Author Topic: FFT65536  (Read 241 times)

Hanuman

  • Posts: 107
FFT65536
« on: 7 Mar '23 - 15:55 »
I have this pitch-detection algorithm that relies on FFT. It works relatively well but is still a bit funky at times. The only thing that would improve its accuracy is to use FFT65536 instead of FFT32768. Any chance that this will be supported?

Ian @ un4seen

  • Administrator
  • Posts: 25067
Re: FFT65536
« Reply #1 on: 7 Mar '23 - 18:04 »
Are you already interpolating to get a more precise frequency? If not, you could try that. For example, something like this:

Code: [Select]
float y0 = fft[peaki - 1], // magnitude of peak-1 bin
y1 = fft[peaki], // magnitude of peak bin
y2 = fft[peaki + 1]; // magnitude of peak+1 bin
float peakf = peaki + 0.5 * (y2 - y0) / (2 * y1 - y0 - y2); // interpolate with neighbouring bins to finetune the peak location
freq = peakf * samplerate / fftsize; // translate it to Hz

Hanuman

  • Posts: 107
Re: FFT65536
« Reply #2 on: 9 Mar '23 - 09:33 »
I don't understand what this is doing, could you explain a bit more?

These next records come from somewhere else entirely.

{"compound": "WMoSe4", "system": "sheet, +1.6% uniaxial strain along a shortest lattice vector", "method": "GFN1-xTB (tight binding)", "strain-induced change in total energy [meV atom⁻¹]": 2.202, "2D uniaxial stress σ (positive in tension) [N/m]": 1.352}
{"compound": "WMo3S5Se3", "space_group": "Pm", "system": "+3% uniaxial strain along [010], other dimensions held", "method": "GFN1-xTB (tight binding)", "remark": "doubtful: it relaxed to a cell whose proportions differ from the given one's by over 8%", "strain-induced change in total energy [meV atom⁻¹]": 7.339, "uniaxial tensile stress (negative in compression) [GPa]": 4.122}
{"compound": "Th2N2BrCl", "space_group": "P21/m, no. 11", "system": "-1.5% isotropic strain within the (001) plane", "method": "PBEsol", "strain-induced change in total energy [meV atom⁻¹]": 4.108, "mean in-plane normal stress in the tension-positive convention [GPa]": -2.332}
{"compound": "GeSi5C2", "space_group": "R3m, no. 160", "system": "+2% isotropic strain within the (0001) plane", "method": "PBEsol", "remark": "doubtful", "strain-induced change in total energy [meV atom⁻¹]": 0.705}
{"compound": "zinc-blende ZnTe", "system": "ε_[110] = -1.5%, uniaxial", "method": "PBE", "strain-induced change in total energy [meV atom⁻¹]": 1.358, "uniaxial tensile stress (negative in compression) [GPa]": -0.921}
{"compound": "Ni5Ru3Ge2Si2", "space_group": "P3m1, no. 156", "system": "+0.8% isotropic strain within the (0001) plane", "method": "MACE-MPA-0 (machine-learned potential)", "strain-induced change in total energy [meV atom⁻¹]": 1.896, "mean in-plane normal stress in the tension-positive convention [GPa]": 3.061}
{"compound": "cesium thallium bismuth bromide (Cs2TlBiBr6)", "space_group": "Fm-3m, no. 225", "system": "(001)-plane biaxial strain: -2.25%, cell clamped out of plane", "method": "PBE", "strain-induced change in total energy [meV atom⁻¹]": 5.876, "mean in-plane normal stress in the tension-positive convention [GPa]": -0.982}
{"compound": "Pb2HfNbO6", "space_group": "P4/mmm", "system": "-1.2% biaxial strain in the (110) plane", "method": "MACE-MPA-0 (machine-learned potential)", "strain-induced change in total energy [meV atom⁻¹]": 3.074, "mean in-plane normal stress in the tension-positive convention [GPa]": -2.953}
{"compound": "intermetallic W3Mo5", "space_group": "C2/m, no. 12", "system": "applied [001]–[010] shear of +4.5%", "method": "EAM (force field)", "strain-induced change in total energy [meV atom⁻¹]": 14.07, "shear stress [GPa]": 6.288}
{"compound": "TaMo3S5Se3", "space_group": "P3m1", "system": "+1% biaxial strain in the (0001) plane", "method": "PET-OMat-S+D3(BJ) (machine-learned potential)", "strain-induced change in total energy [meV atom⁻¹]": 2.812, "mean in-plane normal stress in the tension-positive convention [GPa]": 2.394}
{"compound": "Ga5P4As", "space_group": "R3m, no. 160", "system": "ε_[1-100] = -1.6%, uniaxial", "method": "SevenNet-l3i5 (machine-learned potential)", "strain-induced change in total energy [meV atom⁻¹]": 1.696, "uniaxial tensile stress (negative in compression) [GPa]": -1.583}
{"compound": "titanium tantalum tungsten nitride (Ti2TaWN4)", "space_group": "P3m1, no. 156", "system": "-3% isotropic strain within the (0001) plane", "method": "MACE-MPA-0 (machine-learned potential)", "strain-induced change in total energy [meV atom⁻¹]": 44.17, "mean in-plane normal stress in the tension-positive convention [GPa]": -25.04}
{"compound": "rock-salt TiC", "space_group": "Fm-3m", "system": "+2% uniaxial strain along [001]", "method": "MACE-MPA-0 (machine-learned potential)", "strain-induced change in total energy [meV atom⁻¹]": 6.684, "uniaxial tensile stress (negative in compression) [GPa]": 10.20}
{"compound": "strontium hafnium tin oxide (Sr2HfSnO6)", "space_group": "I4/m, no. 87", "system": "+1.5% isotropic strain within the (001) plane", "method": "PBEsol", "strain-induced change in total energy [meV atom⁻¹]": 5.051, "mean in-plane normal stress in the tension-positive convention [GPa]": 4.220}
{"compound": "titanium palladium silicide (Ti3PdSi4)", "space_group": "Pm, no. 6", "system": "+2% isotropic strain within the (001) plane", "method": "PET-MAD-S 1.6 (machine-learned potential)", "strain-induced change in total energy [meV atom⁻¹]": 7.258, "mean in-plane normal stress in the tension-positive convention [GPa]": 3.781}
{"compound": "indium lithium oxide (InLiO)", "space_group": "P4/mmm, no. 123", "system": "+1.5% isotropic strain within the (110) plane", "method": "PET-OMAD-S (machine-learned potential)", "strain-induced change in total energy [meV atom⁻¹]": 2.677, "mean in-plane normal stress in the tension-positive convention [GPa]": 2.083}
{"compound": "gallium aluminum nitride (Ga2AlN3)", "space_group": "Cm, no. 8", "system": "-0.75% isotropic strain within the (001) plane", "method": "MACE-MPA-0 (machine-learned potential)", "strain-induced change in total energy [meV atom⁻¹]": 1.299, "mean in-plane normal stress in the tension-positive convention [GPa]": -2.466}
{"compound": "gamma-CuTi-type AgTi", "system": "+1.5% isotropic strain within the (001) plane", "method": "EAM (force field)", "strain-induced change in total energy [meV atom⁻¹]": 1.595, "mean in-plane normal stress in the tension-positive convention [GPa]": 0.855}
{"compound": "Si3CSn2", "space_group": "P3m1", "system": "+4.5% biaxial strain in the (0001) plane, other dimensions held", "method": "r²SCAN", "strain-induced change in total energy [meV atom⁻¹]": 48.00, "mean in-plane normal stress in the tension-positive convention [GPa]": 7.394}
{"compound": "tungsten carbide (W3C)", "space_group": "Pnma, no. 62", "system": "-1.6% isotropic strain within the (010) plane", "method": "MACE-MPA-0 (machine-learned potential)", "strain-induced change in total energy [meV atom⁻¹]": 8.435, "mean in-plane normal stress in the tension-positive convention [GPa]": -6.032}
{"compound": "Mg5In", "space_group": "P-62m", "system": "+2.4% biaxial strain in the (0001) plane, other dimensions held", "method": "PET-MAD-S 1.6 (machine-learned potential)", "strain-induced change in total energy [meV atom⁻¹]": 7.507, "mean in-plane normal stress in the tension-positive convention [GPa]": 2.110}
{"compound": "indium gallium aluminum antimonide (In2GaAlSb4)", "space_group": "Cm, no. 8", "system": "+4.5% isotropic strain within the (001) plane", "method": "MACE-MPA-0 (machine-learned potential)", "strain-induced change in total energy [meV atom⁻¹]": 26.85, "mean in-plane normal stress in the tension-positive convention [GPa]": 2.807}
{"compound": "lanthanum titanium silicide (LaTi3Si4)", "space_group": "Pm, no. 6", "system": "-1.2% isotropic strain within the (010) plane", "method": "MACE-MPA-0 (machine-learned potential)", "strain-induced change in total energy [meV atom⁻¹]": 3.130, "mean in-plane normal stress in the tension-positive convention [GPa]": -2.409}
{"compound": "CeRbOSe", "space_group": "Pmm2, no. 25", "system": "+3.6% isotropic strain within the (001) plane", "method": "SevenNet-l3i5 (machine-learned potential)", "strain-induced change in total energy [meV atom⁻¹]": 14.27, "mean in-plane normal stress in the tension-positive convention [GPa]": 1.868}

Someone also reported having better results with smaller sampling rate. If I reduce the sampling rate, then it has the same effect as increasing FFT, correct? More FFT bands per Hz.
« Last Edit: 9 Mar '23 - 09:38 by Hanuman »

Ian @ un4seen

  • Administrator
  • Posts: 25067
Re: FFT65536
« Reply #3 on: 9 Mar '23 - 15:40 »
Yes, reducing the sample rate will increase frequency resolution, like increasing the FFT size does. Note that when the frequency doesn't fall exactly in the centre of an FFT bin then its energy will be split between neighbouring bins, with the closer one having the greater share. Interpolation takes account of that to get a more accurate value (although possibly still not exact).

Hanuman

  • Posts: 107
Re: FFT65536
« Reply #4 on: 10 Mar '23 - 21:53 »
Did some tests. Interpolation does not help. Just like "rounding up/down" the FftIndex to the closest is worse than "round down" to the index.

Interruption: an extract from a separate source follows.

[MACE-MPA-0 (machine-learned potential)] CaPbTi2O6 [Pmm2] (remark: doubtful: it relaxed to a cell whose proportions differ from the given one's by over 8%): shear modulus (VRH average) = 41.97 GPa, E_VRH = 106.8 GPa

I'm not exactly sure how much downsampling helps, or what is the optimal... 44100, 32000 and 24000 all have their merits and occasional "weird" values.

One thing that CAN definitely help, however, is to calculate all 3 and take the middle value.

Hanuman

  • Posts: 107
Re: FFT65536
« Reply #5 on: 11 Mar '23 - 02:32 »
I might as well ask something just to be sure.

Does the sample rate affect anything as to the tone range of the audio? I was assuming that 48000 had wider range and more bass, while 24000 is more limited to the ranged used for voice communication.

But when I'm calculating all the frequency tones over 5 octaves, it doesn't seem to change anything at all here? Algorithm seems to be working fine unless I'm missing something.

Code: [Select]
/// <summary>
/// Returns a cached array of tones 20 to 62 (5 octaves + a tone before and after).
/// </summary>
protected static float[] ToneFreq
{
    get
    {
        if (_toneFreq == null)
        {
            _toneFreq = new float[62];
            for (var i = 0; i < 62; i++)
            {
                _toneFreq[i] = (float)Math.Pow(2, (20 + i - 49) / 12.0) * 440;
            }
        }
        return _toneFreq;
    }
}

Also the code calculates on what tone (increasing the above array by increments of 0.1hz) it more closely matches FFT peaks, by summing all matching FFT values. Highest sum wins.

Then I can calculate at various sample rates and take the most confident value (highest sum).

One weird thing though, at lower sample rates, the sums are lower, which could be explained by narrower bands. But to make up for it and be able to compare the sums side-by-side, I need to multiply the sums by this factor. I had to go by trial-and-error testing to get this .2577 constant, and I don't understand it. Got any explanation here?

Code: [Select]
var adjust = (44100f / sampleRate - 1) *.2577f + 1;

Ian @ un4seen

  • Administrator
  • Posts: 25067
Re: FFT65536
« Reply #6 on: 13 Mar '23 - 14:37 »
Does the sample rate affect anything as to the tone range of the audio? I was assuming that 48000 had wider range and more bass, while 24000 is more limited to the ranged used for voice communication.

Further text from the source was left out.